I keep reading about using select(), but I don't know how to use it for my specific case.

Poky answered 17/6, 2011 at 18:12 Comment(0)
Y
21

Call shutdown(sock, SHUT_RDWR) on the socket, then wait for the thread to exit. (i.e. pthread_join).

You would think that close() would unblock the recvfrom(), but it doesn't on linux.

Yirinec answered 1/11, 2011 at 21:19 Comment(3)
SHUT_RD is sufficient.Tenorrhaphy
It isn't, and cannot possibly be, guaranteed to unblock recvfrom on any system. There is an inherent race that can only be solved by synchronization in user space.Interventionist
shutdown(sock, SHUT_RDWR) worked perfectly in linux.... thanksHornblende
T
6

Here's a sketch of a simple way to use select() to deal with this problem:

// Note: untested code, may contain typos or bugs
static volatile bool _threadGoAway = false;

void MyThread(void *)
{
   int fd = (your socket fd);
   while(1)
   {
      struct timeval timeout = {1, 0};  // make select() return once per second

      fd_set readSet;
      FD_ZERO(&readSet);
      FD_SET(fd, &readSet);

      if (select(fd+1, &readSet, NULL, NULL, &timeout) >= 0)
      {
         if (_threadGoAway)
         {
            printf("MyThread:  main thread wants me to scram, bye bye!\n");
            return;
         }
         else if (FD_ISSET(fd, &readSet))
         {
            char buf[1024];
            int numBytes = recvfrom(fd, buf, sizeof(buf), 0);
            [...handle the received bytes here...]
         }
      }
      else perror("select");
   }
}

// To be called by the main thread at shutdown time
void MakeTheReadThreadGoAway()
{
   _threadGoAway = true;
   (void) pthread_join(_thread, NULL);   // may block for up to one second
}

A more elegant method would be to avoid using the timeout feature of select, and instead create a socket pair (using socketpair()) and have the main thread send a byte on its end of the socket pair when it wants the I/O thread to go away, and have the I/O thread exit when it receives a byte on its socket at the other end of the socketpair. I'll leave that as an exercise for the reader though. :)

It's also often a good idea to set the socket to non-blocking mode also, to avoid the (small but non-zero) chance that the recvfrom() call might block even after select() indicated the socket is ready-to-read, as described here. But blocking mode might be "good enough" for your purpose.
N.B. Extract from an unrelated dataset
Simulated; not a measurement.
{"formula": "Cs2GaH3P4O14", "space_group": "P2_1/c", "property": "surface energy and band edges", "of": {"face": "(1 0 -2)", "termination": "O, with half a plane of H at 1.25 Å, P at 1.50 Å, O at 1.89 Å, O at 2.05 Å, O at 2.17 Å, Cs at 2.42 Å and O at 2.64 Å beneath it as cut"}, "method": {"name": "r²SCAN on a slab", "program": "dft"}, "notes": ["The cut isn't flat, but goes round some atoms.", "The cut breaks 13.8 Cs–O (3.23 to 3.77 Å), 2.8 Ga–O (1.97 Å) and 1.4 H–O (1.20 Å) bonds per nm², for the two new faces together.", "The slab is bare and stoichiometric. A learned potential (PET-OMat) chose its cut and starting positions, from which r²SCAN relaxed it, with its middle held.", "The remaining notes are on the crystal's structure and ground state.", "The gap in r²SCAN is typically 20 to 30% too narrow, by our tests."], "caution": "Some of these results are doubtful; see the notes after them.", "values": {"surface_energy_J_per_m2": null, "ionisation_energy_eV": null, "electron_affinity_eV": null}, "structure": {"cell": {"a": 5.089, "b": 7.975, "c": 17, "beta": 100.11}, "sites": [["Cs", "4e", 0.0208, 0.0938, 0.6357], ["Ga", "2a", 0, 0, 0], ["H", "2d", 0.5, 0, 0.5], ["H", "4e", 0.3443, 0.6866, 0.232], ["P", "4e", 0.3363, 0.5672, 0.6746], ["P", "4e", 0.4683, 0.224, 0.958], ["O", "4e", 0.1254, 0.0212, 0.1159], ["O", "4e", 0.2085, 0.7275, 0.7064], ["O", "4e", 0.2, 0.2055, 0.9841], ["O", "4e", 0.3033, 0.6409, 0.4864], ["O", "4e", 0.4381, 0.1395, 0.8714], ["O", "4e", 0.4738, 0.5899, 0.0545], ["O", "4e", 0.4725, 0.0373, 0.2424]], "relaxed_in": "r²SCAN", "starting_structure": "a calculated one from the Materials Project", "slab": {"atoms": 240, "thickness_A": 23.4, "surface_cell": {"a": 7.98, "b": 18.22, "gamma": 90.0}}}, "ground_state": {"method": "r²SCAN", "program": "dft", "energy_above_hull_meV_per_atom": 0, "magnetic_order": "none"}, "notes_on_the_results": {"notes": ["More than 3.5 Å below the face, neighbouring atoms move 1.0 Å against each other as the slab relaxes, so it may no longer be a piece of this crystal. So its figures are unreliable, and none is given as a value."], "on_the_method": {"known_error": "None applies, since it gives no value."}}, "run_times": {"this_property": ["The learned potential PET-OMat, first guess at the structure, which DFT may not use (48 atoms): 19 s on 4 vCPUs (AMD EPYC).", "The learned potential PET-OMat, screening and relaxations of candidate slabs, 6 runs: from 11 s (at most 128 atoms) to 19 min (at most 200 atoms, 9 faces) on 16 vCPUs (Intel Xeon), summing to 41 min.", "r²SCAN relaxation in a fixed cell, 6 runs (cell with vacuum): from 69 s (48 atoms, 12 k-points, 9 steps) to 9.1 min (240 atoms, 3 k-points, 16 steps) on 16 vCPUs (Intel Xeon), summing to 26 min.", "r²SCAN single point, 15 runs: from 15 s (48 atoms, 24 k-points) to 10 min (144 atoms, 33 k-points, cell with vacuum) on 16 vCPUs (Intel Xeon), summing to 42 min.", "r²SCAN single point (48 atoms, 6 k-points, cell with vacuum): 60 s on 4 vCPUs (Intel Xeon).", "r²SCAN single point with band energies, 4 runs: from 12 s (48 atoms, 18 k-points, bands at 1 k-point) to 10 min (240 atoms, 6 k-points, bands at 10 k-points, cell with vacuum) on 16 vCPUs (Intel Xeon), summing to 22 min.", "r²SCAN single point with band energies (48 atoms, 8 k-points, bands at 1 k-point): 19 s on 4 vCPUs (Intel Xeon).", "HSE06 single point, 2 runs (48 atoms): 25 s (8 k-points) and 69 s (6 k-points, cell with vacuum) on 16 vCPUs (Intel Xeon).", "Together these used 36 vCPU-hours.", "These runs were for 5 cuts of its faces together."]}}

Tinderbox answered 18/6, 2011 at 0:37 Comment(8)
And I remind you again that the "accepted" answer for that question is simply wrong. Every Unix -- from the original BSD and SYS V onward -- has guaranteed that read() will never block after select() says the socket is ready. And so does the POSIX spec. If Linux behaves differently, that is a bug in Linux. You should not encourage people to pollute their code with garbage to cater to broken systems.Camphorate
Hi Nemo, if you are saying that the bug in Linux is fixed now and therefore my caveat is misleading, that is one thing. If OTOH you are saying the bug is still present, but no one must ever speak of it, then you are only setting people up to fail. Keeping people ignorant of Linux's (mis)behavior won't prevent the problem from biting them, it will only prevent them from being able to plan in advance for how they want to deal with the issue.Tinderbox
A fair point. I think there is a non-zero chance this bug has been fixed, because to violate POSIX so blatantly for no good reason is stupid, and the Linux developers are not stupid. I will try asking on the linux-kernel mailing list. And I apologize if my tone was overly hostile; I had a bad day...Camphorate
@Camphorate Where can I find this guarantee? And what clause of POSIX do you think it violates? That sounds insane to me. That would mean, for example, that a network protocol that allows you to "cancel" unread data can't be supported by POSIX, which sounds like an extraordinary claim. My understanding is that select is supposed to be protocol neutral and that you couldn't get a guarantee that a read wouldn't block without considering the rules of the protocol. For example, why can't a UDP implementation drop a datagram after it triggered a read hit from select? What POSIX rule is violated?Interventionist
@Camphorate Where does this scenario violate POSIX? 1. UDP checksums are disabled. 2. A datagram with an invalid checksum is received on a connected socket. 3. A select call unblocks because a read would not have blocked. 4. Checksum enforcement is enabled. 5. A read call now blocks because no datagram with a valid checksum has been received.Interventionist
@DavidSchwartz: Obviously if you do something to the socket between the select and the read (e.g. enable checksum enforcement, or heck just another call to read) you might change its "ready for reading" property. What we are talking about is select saying the socket is ready for reading and then an immediate read blocking. No Unix has ever allowed this, but Linux does... And it clearly violates POSIX (see pubs.opengroup.org/onlinepubs/9699919799/functions/select.html and search for "considered ready").Camphorate
@Camphorate Enabling or disabling UDP checksum enforce is not an operation on the socket, it's an operation on the connection. And there is no way you can possibly know whether or not something else did something to the connection since the connection is shared. So something you have no control over (an operation on the shared connection) can change the ready for reading property. And you are misreading POSIX. It's not saying an actual future read won't block, it's saying a hypothetical concurrent read would not block.Interventionist
@Camphorate It's no different from a "get free space" function saying that free space means a write would not return a "no space" error. It doesn't mean there's a guarantee that an actual future write won't return a "no space" error because the implementation does not have complete control over the disk space and does not freeze the world for you. Same with a connection.Interventionist
I
4

Not an answer, but the Linux close man page contains the interesting quote:

It is probably unwise to close file descriptors while they may be in use by system calls in other threads in the same process. Since a file descriptor may be reused, there are some obscure race conditions that may cause unintended side effects.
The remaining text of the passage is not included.